* TO DO:
A - In the orthogonal projection thread, what does the reply say to find first?
B - List every vector in the orthogonal projection thread that is given with numeric components, along with those components.

* SOURCE TEXT:
_ _ _ _ _ _ _
# Find the orthogonal projection of a vector

• Dec 17th 2011, 11:29 AM
cristi92
Find the orthogonal projection of a vector
Find the orthogonal projection of $\displaystyle \vec{v}$ on the $\displaystyle span[\vec{v_{1}},\vec{v_{2}},\vec{v_{3}}]$

$\displaystyle \vec{v}=(6,3,9,6) , \vec{v_{1}}=(2,1,1,1) , \vec{v_{2}}=(1,0,1,1) , \vec{v_{3}}=(-2,-1,0,-1) ;$

$\displaystyle \vec{v},\vec{v_{1}},\vec{v_{2}},\vec{v_{3}} \in \mathbb{R}^{4} .$

Can you please tell me how to do this?
• Dec 17th 2011, 11:58 AM
FernandoRevilla
Re: Find the orthogonal projection of a vector
One way: find an orthonormal basis $\displaystyle \{e_1,e_2,e_3\}$ of $\displaystyle \textrm{Span}[v_1,v_2,v_3]$ . The solution is $\displaystyle p=<v,e_1>e_1+<v,e_2>e_2+<v,e_3>e_3$ .
_ _ _ _ _ _ _
* EXCERPTED RECORDS:
Relaxed structures: SI

In SI, every S atom was replaced by Se or Te. Each began in the structure of SI, and the atoms and the lattice relaxed within its symmetry.

SeI (Aea2), relaxed in r2SCAN+D3(BJ) (VASP):
{"group": "Aea2", "cell": {"a": 15.54, "b": 6.782, "c": 5.286}, "sites": [["I", "8b", 0.1679, 0.4343, 0.5163], ["Se", "8b", 0.0462, 0.3706, 0.1842]]}

SeI (Aea2), relaxed in rev-vdW-DF2 (VASP):
{"group": "Aea2", "cell": {"a": 15.758, "b": 6.619, "c": 5.063}, "sites": [["I", "8b", 0.17, 0.4365, 0.5248], ["Se", "8b", 0.0461, 0.3631, 0.1757]]}

TeI (Aea2), relaxed in r2SCAN+D3(BJ) (VASP):
{"group": "Aea2", "cell": {"a": 18.718, "b": 7.272, "c": 4.485}, "sites": [["I", "8b", 0.1653, 0.4963, 0.5244], ["Te", "8b", 0.0486, 0.3482, 0.1761]]}

TeI (Aea2), relaxed in rev-vdW-DF2 (VASP):
{"group": "Aea2", "cell": {"a": 18.765, "b": 7.275, "c": 4.378}, "sites": [["I", "8b", 0.165, 0.4982, 0.5446], ["Te", "8b", 0.0484, 0.3402, 0.1559]]}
_ _ _ _ _ _ _
* WRITTEN RESPONSES:
A - An orthonormal basis {e1, e2, e3} of Span[v1, v2, v3].

B -
v = (6, 3, 9, 6)
v1 = (2, 1, 1, 1)
v2 = (1, 0, 1, 1)
v3 = (-2, -1, 0, -1)